Before the world premiere of a new ballet last week, Lincoln Kirstein, general director of the New York City Ballet, came out of the wings and made a little hands-across-the-sea speech. Picnic at Tintagel, he explained, is something very special. It is not only an all-English affair, with choreography by Frederick Ashton of Sadler's Wells, scenery and costumes by Cecil Beaton and music by Sir Arnold Bax. It might even be called "the first fruits of the new Elizabethan age."

On sampling, the new age proved to have a strong flavor of the past: Choreographer Ashton chose as his subject the legend of Tristram and Iseult. But he gave it a twist, and the audience found it all fresh and pleasant.

A party of "trippers," costumed in 1916-style dusters, derbies and veils, comes to picnic in the ruins of the Cornish Castle of Tintagel. It soon develops that the romantic young man is in love with the beautiful young girl, even though she is married and her husband is along. About the time this situation has begun to look hopeless, both romantically and dance-wise, the indiscreet lovers drink to each other, and go into a magic-potion trance. The stage darkens, the ruins of Tintagel fly up, the dusters, derbies and veils come off, and in a flash the trippers have turned into Tristram, Iseult, King Mark & Co., all revealed in brilliant medieval array.

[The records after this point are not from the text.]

Within LAK on r2SCAN geometries, an In atom (bonded to 5 O at 2.10 to 2.13 Å) in amorphous In-Ga-Zn oxide (In:Ga:Zn = 3:1:2) (defect-free, quenched sample 4) (remark: such values missed their lab check, which had only other elements; a learned potential made the glass) is found to have a C_Q(¹¹⁵In) of 306 MHz.
An In atom (bonded to 5 O at 2.06 to 2.41 Å) in amorphous In-Ga-Zn oxide (In:Ga:Zn = 10:1:1) (defect-free, quenched sample 2) was studied in LAK on r2SCAN geometries (remark: such values missed their lab check, which had only other elements; a learned potential made the glass), where its C_Q(¹¹⁵In) equals 170 MHz.
Within HSE06 on r2SCAN geometries, an In atom (bonded to 5 O at 2.05 to 2.22 Å) in amorphous In2O3 (defect-free, quenched sample 1) (remark: such values missed their lab check, which had only other elements; a learned potential made the glass) is found to have a C_Q(¹¹⁵In) of 167 MHz.
An In atom (bonded to 6 O at 2.10 to 2.34 Å) in amorphous indium gallium zinc oxide with an atomic ratio of In:Ga:Zn = 1:3:2 (sample 3, generated by quenching, no defect introduced) was studied in LAK on r2SCAN geometries (remark: such values missed their lab check, which had only other elements; a learned potential made the glass), where its C_Q(¹¹⁵In) equals 257 MHz.
Within LAK on r2SCAN geometries, an In atom (bonded to 5 O at 2.06 to 2.23 Å) in amorphous InGaZnO4 with a low mass density of 4.75 g cm⁻³ (sample 2, generated by quenching, no defect introduced) (remark: such values missed their lab check, which had only other elements; a learned potential made the glass) is found to have a C_Q(¹¹⁵In) of -160 MHz.
Within HSE06 on r2SCAN geometries, an In atom (bonded to 5 O; 3.98 Å from the defect) at interstitial H (charge -1; as a hydroxyl; nearest metals In at 2.4 Å, In at 2.5 Å, In at 2.9 Å, Ga at 2.9 Å and Ga at 3.3 Å) in amorphous indium gallium zinc oxide with an atomic ratio of In:Ga:Zn = 3:1:1 (remark: such values missed their lab check, which had only other elements; a learned potential made the glass; metals trap two of the electrons, and in HSE06 such forms are almost never as stable as charge +1) is found to have a C_Q(¹¹⁵In) of -81 MHz.
An In atom (bonded to 6 O; 2.65 Å from the defect) at interstitial H (charge +1; as a hydroxyl; nearest metals Zn at 2.4 Å, In at 2.6 Å, In at 2.7 Å, Zn at 2.8 Å and Ga at 2.9 Å) in amorphous In-Ga-Zn oxide (In:Ga:Zn = 2:2:1) was studied in HSE06 on r2SCAN geometries (remark: such values missed their lab check, which had only other elements; a learned potential made the glass), where its C_Q(¹¹⁵In) equals -259 MHz.
Within LAK on r2SCAN geometries, an In atom (bonded to 5 O; 2.98 Å from the defect) at an O vacancy (charge +2; the missing O was bonded to 2 In and 2 Ga; nearest metals In at 2.2 Å, Ga at 2.2 Å, Ga at 2.3 Å, In at 2.4 Å and In at 3.0 Å) in amorphous In-Ga-Zn oxide (In:Ga:Zn = 3:2:1) (remark: such values missed their lab check, which had only other elements; a learned potential made the glass; includes a lasting rearrangement of the glass; the sign means little, as η is near 1) is found to have a C_Q(¹¹⁵In) of 266 MHz.
An In atom (bonded to 6 O; 3.21 Å from the defect) at interstitial H (charge -1; as H on metal; nearest metals In at 1.9 Å, In at 2.3 Å, Zn at 2.6 Å, Zn at 2.9 Å and In at 3.2 Å) in amorphous indium zinc oxide with an atomic In:Zn ratio of 5:1 was studied in LAK on r2SCAN geometries (remark: such values missed their lab check, which had only other elements; a learned potential made the glass; usually not the lowest form at this charge), where its C_Q(¹¹⁵In) equals -297 MHz.
Within HSE06 on r2SCAN geometries, an In atom (bonded to 6 O at 2.10 to 2.40 Å) in amorphous indium gallium oxide with an atomic In:Ga ratio of 3:1 (sample 4, generated by quenching, no defect introduced) (remark: such values missed their lab check, which had only other elements; a learned potential made the glass; the sign means little, as η is near 1) is found to have a C_Q(¹¹⁵In) of 228 MHz.
An In atom (neighbours O at 2.07, 2.08, 2.28 and 2.40 Å; H at 1.81 Å; nearest metal Ga at 3.05 Å; 1.81 Å from the defect) at an O vacancy holding one H (charge +1; as H on metal; the missing O was bonded to 3 In and 1 Ga; nearest metals In at 1.9 Å, In at 2.5 Å, In at 2.6 Å, Ga at 2.7 Å and Zn at 3.0 Å) in amorphous indium gallium zinc oxide with an atomic ratio of In:Ga:Zn = 1:2:1 was studied in r2SCAN (remark: such values missed their lab check, which had only other elements; a learned potential made the glass; includes a lasting rearrangement of the glass), where its C_Q(¹¹⁵In) equals 248 MHz and its asymmetry parameter of the nuclear quadrupole interaction equals 0.19.
Within r2SCAN, an In atom (bonded to 5 O; to 6 O without the defect; 3.24 Å from the defect) at interstitial H (charge +1; as a hydroxyl; nearest metals Ga at 2.3 Å, Ga at 2.4 Å, Ga at 2.5 Å, In at 3.1 Å and In at 3.2 Å) in amorphous indium gallium oxide with an atomic In:Ga ratio of 1:5 (remark: such values missed their lab check, which had only other elements; a learned potential made the glass) is found to have a C_Q(¹¹⁵In) of 328 MHz and an asymmetry parameter of the nuclear quadrupole interaction of 0.60.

First-principles data

RuSi (Pm-3m), O interstitial, ground-state configuration, O adjacent to 2 Si
functional: r²SCAN
shortest O-Si interatomic distance: 1.71 Å
distance from O to the nearest ideal Si lattice site: 1.46 Å

Ni3Si (Pm-3m), O trapped at a vacancy of Ni, O next to 1 Si and 2 Ni
functional: r²SCAN
shortest O-Si interatomic distance: 1.68 Å
shortest O-Ni interatomic distance: 1.93 Å
off-centre distance of oxygen from the closest ideal nickel site (vacated): 1.06 Å

interstitial O at the (101) twin boundary of C54-TiSi2, 1.24 solute atoms nm⁻², cell setting with a shortest and c longest
functional: r²SCAN
nearest-neighbor O-Si distance (shortest): 1.67 Å
net Bader charge of the O solute atom: -1.75 e
Δδn (normal expansion, relative to clean GB): 0.09 Å

NiSi (Pnma), pair of substitutional Al on the Si site and off-centre substitutional O on the Ni site, structure type: MnP, supercell: 96 sites, solute separation: 3.64 Å, site separation: 4.09 Å, shared host neighbors: none, O coordination: 3 Si
functional: r²SCAN
shortest O-Si interatomic distance: 1.74 Å
distance of the oxygen atom from its nominal lattice position: 1.12 Å

interstitial oxygen in the asymmetric Σ17 (1 -5 5)/(-7 -1 1) boundary with 61.9° misorientation in fluorite-structured CoSi2, site 1 of 77, sorted from most to least stable with an ML potential, 0.99 solute atoms nm⁻²
functional: r²SCAN
remark: may depend on the cell's size
nearest-neighbor O-Si distance (shortest): 1.73 Å
Voronoi volume of the oxygen solute atom: 12.4 Å3

TiSi (Pnma), bound O–vacancy pair, with the vacancy on the Ti site,, O with 1 Si and 2 Ti neighbors
functional: r²SCAN
shortest O-Si interatomic distance: 1.77 Å
shortest O-Ti interatomic distance: 2.05 Å
off-centre distance of oxygen from the closest ideal titanium site (vacated): 1.63 Å

RhSi (Pnma), O_i diffusion, at the top of the highest barrier on the 3D diffusion pathway, 2 Si and 2 Rh neighboring O
functional: r²SCAN
shortest O-Si interatomic distance: 1.80 Å
shortest O-Rh interatomic distance: 2.04 Å
distance from O to the nearest ideal Rh lattice site: 1.56 Å
jump length of O: 1.67 Å

IrSi (Pnma), bound O–vacancy pair, with the vacancy on the Ir site,, O with 2 Si and 1 Ir neighbors
functional: r²SCAN
shortest O-Si interatomic distance: 1.74 Å
shortest O-Ir interatomic distance: 2.13 Å
off-centre distance of oxygen from the closest ideal iridium site (vacated): 1.16 Å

- KNaIn2Te4 (I422): PBEsol mean atomic volume 31.7 A^3/atom
- cubic KCdF3 (Pm-3m): r2SCAN mean atomic volume 16.9 A^3/atom; vs lab value: KCdF3 (Pnma): volume 16.13 Å³/atom (diffraction)
- Mn2Mg5O8 (Immm, no. 71): r2SCAN mean atomic volume 10.0 A^3/atom
- AgBiTe2 (silver bismuth ditelluride) (P4/mmm, no. 123): r2SCAN+rVV10 mean atomic volume 29.3 A^3/atom; vs lab value: AgBiTe2 (P-3m1): volume 29.89 Å³/atom (diffraction)
- Ca3NF3 (Pm-3m, no. 221): r2SCAN mean atomic volume 15.6 A^3/atom
- Na4SiO4 (tetrasodium orthosilicate) (P-43n, no. 218): HSE06 mean atomic volume 12.2 A^3/atom; vs lab value: Na4SiO4 (P-1): volume 12.71 Å³/atom (diffraction)
- FeO (Ama2): r2SCAN+U mean atomic volume 10.1 A^3/atom; vs lab value: FeO (R-3m): volume 10.04 Å³/atom (12 K, diffraction)
- OsTiP (P-62m, no. 189): r2SCAN mean atomic volume 13.8 A^3/atom
- EuCe2BaO6 (R3, no. 146): r2SCAN mean atomic volume 17.1 A^3/atom
- cubic strontium titanium oxide: r2SCAN mean atomic volume 11.9 A^3/atom; vs lab value: volume 11.85 Å³/atom (diffraction)
- NiCl3 (nickel(III) chloride) (P-1, no. 2): r2SCAN+rVV10 mean atomic volume 20.7 A^3/atom
- Ba3Si2B6O16 (P-1, no. 2): r2SCAN mean atomic volume 11.6 A^3/atom; vs lab value: volume 11.49 Å³/atom (298 K, diffraction)
- RhO2H (rhodium(III) oxide hydroxide) (P212121, no. 19): r2SCAN mean atomic volume 8.2 A^3/atom
- LuCuAs2 (P4/nmm): r2SCAN mean atomic volume 17.9 A^3/atom
- SnPt5La (R-3m, no. 166): r2SCAN mean atomic volume 18.8 A^3/atom
- Gd3LaO4Cl4 (Amm2, no. 38): r2SCAN mean atomic volume 18.0 A^3/atom
- NaMnF3 (sodium trifluoromanganate) (Pnma, no. 62): r2SCAN+U mean atomic volume 12.6 A^3/atom; vs lab value: volume 12.76 Å³/atom (diffraction)
- SnCs4SeCl4 (P-1, no. 2): r2SCAN+rVV10 mean atomic volume 34.0 A^3/atom
- Er2LiNaTe4 (R-3m, no. 166): optB86b-vdW mean atomic volume 29.2 A^3/atom
- UTh3O8 (R-3m, no. 166): r2SCAN+U mean atomic volume 14.4 A^3/atom
- CrNbO4 (Pnc2): r2SCAN+rVV10 mean atomic volume 10.6 A^3/atom
- Au4CsGe (Cmcm, no. 63), nonmagnetic calculation: r2SCAN mean atomic volume 24.0 A^3/atom
- PbHgCa2 (Fm-3m, no. 225): r2SCAN mean atomic volume 28.5 A^3/atom
- TaAuS3 (Cmcm, no. 63): r2SCAN mean atomic volume 18.6 A^3/atom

The legendary story works itself out in a lyrical dance duet by the lovers (Diana Adams, Jacques d'Amboise), a sword fight between Tristram and the cuckolded king (Francisco Moncion). Then, as Tristram and Iseult lie adying, the stage darkens again, the ruins of Tintagel descend, and the dancers don their dusters, derbies and veils. They wander off, wondering whether it was a dream or not.

Ashton produced little that was new in ballet movement. But he proved again how well he can handle character, mime and storytelling. For an audience whose principal fare is George Balanchine's classical abstractions, Ashton's little trip to Tintagel made a picnic indeed.